* **What to work on**
According to the wood chip flavor pairing guide, what other name are wood chips known by?

* **Exercise text**

Fueling pellet-fired cookers and classic smokers, wood chips and wood pellets add distinctive flavor to all kinds of foods. Whether you’re new to the grilling game or you’re a barbecue pro, you might have some burning questions about how to pair wood chips, also known as smoking chips, with the meat you’re cooking. Become a true pitmaster with this wood chip flavor pairing guide.
If you’re looking to add some smoky personality to your grilled fare, wood chips will give you the distinct flavor profile you’ve been craving. While wood chips are most commonly used with pellet grills and smokers, backyard barbecuers have been known to toss some in with their charcoal briquettes or add them to a foil pan for use on a gas grill. No matter what outdoor cooking equipment you’ll be adding them to, smoking chips will make your meats, seafood and veggies stand out amongst the pack.

* **Data shown**

First-principles data

Formula  Space group  System  Theory  Remark  Ionization potential [eV]  observed
arsenopyrite-type RuSbTe(001) slab  -  6.1 Å slab  HSE06 hybrid DFT  doubtful: the step to a band edge, which was taken from another method's bands, may not hold here  4.96  -
SnSi2  Imma  (110) surface, 9.7 Å film, hydrogen-capped  rev-vdW-DF2  -  4.78  -
vacancy-ordered double perovskite Rb<sub>2</sub>PtI<sub>6</sub>(111) slab  -  19.3 Å slab  r2SCAN meta-GGA  -  5.69  -
In2Ga2AlP5  Imm2  (010) surface, 7.9 Å film  DFT (PBEsol)  -  5.28  -
HfTiS<sub>4</sub>  P2/m  freestanding sheet, N = 2 layers  DFT-LDA  -  6.18  -
K2O  P-3  (0001) surface, 9.1 Å film  DFT (PBE)  -  1.67  -
ZnTe  F-43m  (110) surface, 6.6 Å film  DFT (PBE)  -  5.25  ionisation energy 5.75 eV ((110) face)
Si<sub>2</sub>GeN<sub>4</sub>(010) slab  P2<sub>1</sub>/m  5.9 Å slab  PBE+D3(BJ)  -  6.17  -
Ge2Sb2Te5  Cm  (010) surface, 12.0 Å film  optB88-vdW  -  4.53  -
Sb<sub>4</sub>Se<sub>3</sub>Te<sub>3</sub>  Pm  freestanding sheet, N = 2 layers  r²SCAN+D3(BJ)  doubtful  5.42  -
B4 MgO(10-10) slab  -  5.7 Å slab  HSE06 hybrid DFT  -  6.67  MgO (Fm-3m): ionisation energy 6.7 eV (MIES)
MgGeN2  R3m  (11-20) surface, 9.6 Å film  DFT (PBE)  -  4.84  -
γ-CuBr(110) slab  F-43m  15.8 Å slab  RPBE  -  5.06  -
TlAlPAs  Pm  (010) surface, 10.4 Å film  DFT-LDA  -  5.34  -
ZrSnS4  -  (110) film, about 8 Å thick ({100} on the underlying cubic axes)  DFT (PBEsol)  -  6.19  -
Al2CTe  -  (11-20) film, about 7 Å thick (on the ordered crystal's own axes)  DFT (PBE)  -  4.69  -
InGaS2  R3m  sheet, 3 layers  PBE+D3(BJ)  doubtful  6.31  -
(112̄0) rhombohedral ordered In₀.₂Ga₀.₂Al₀.₆As surface  #160  8.2 Å film  DFT (PBE)  -  5.18  -
wurtzite AlN(10-10) slab  -  10.8 Å slab  DFT-LDA  -  5.96  AlN (P63mc): ionisation energy 9.5 eV (air-exposed epitaxial film, unchanged after sputter and anneal, synchrotron ARUPS)
rhombohedral Bi<sub>2</sub>Se<sub>3</sub>  R-3m  freestanding sheet, N = 3 layers  HSE06 hybrid DFT  -  5.83  -
A-type Sc<sub>2</sub>O<sub>3</sub>(0001) slab  -  11.1 Å slab  DFT (PBEsol)  -  7.02  -
zincblende GaSb(110) slab  F-43m  4.4 Å slab  DFT-LDA  -  4.94  ionisation energy 4.91 eV ((110) face)
wurtzite SiC(10-10) slab  -  16.1 Å thick hydrogen-passivated film  HSE06@PBE  -  5.51  -
MgZnO<sub>2</sub>  -  (11-20)-cut slab, ≈8-Å-thick layer, film plane {110} in the underlying cubic frame, outermost Zn exchanged for Hg  PBE+D3(BJ)  -  4.91  -
SnS<sub>2</sub>(110) slab  I-42d  15.2 Å slab  DFT (PBE)  -  6.57  SnS2 (P-3m1): ionisation energy 6.44 eV (single crystal, 300 K, slight surface contamination, possible band bending, XPS)
GaAl<sub>4</sub>Sb<sub>5</sub>(100) slab  Imm2  8.7 Å slab  DFT (PBEsol)  -  4.81  -
Pb<sub>2</sub>SnS<sub>3</sub>(010) slab  P2<sub>1</sub>/m  4.2 Å slab  TPSS  -  4.79  -
B<sub>2</sub>NP(11-20) slab  R3m  8.7 Å slab  DFT (PBEsol)  -  4.86  -
alpha-HGaO<sub>2</sub>(010) slab  Pnma  4.5 Å slab  HSE06@PBE  -  9.88  -
NaSnN(11-20) slab  P6<sub>3</sub>mc  6.6 Å slab  DFT (PBEsol)  -  3.43  -
SnGe<sub>3</sub>S<sub>5</sub>Se<sub>3</sub>  -  freestanding sheet  revPBE  doubtful  5.65  -
ScGaAlN3  P3m1  (11-20) surface, 7.6 Å film  DFT (PBEsol)  -  4.20  -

* **Output below**
Smoking chips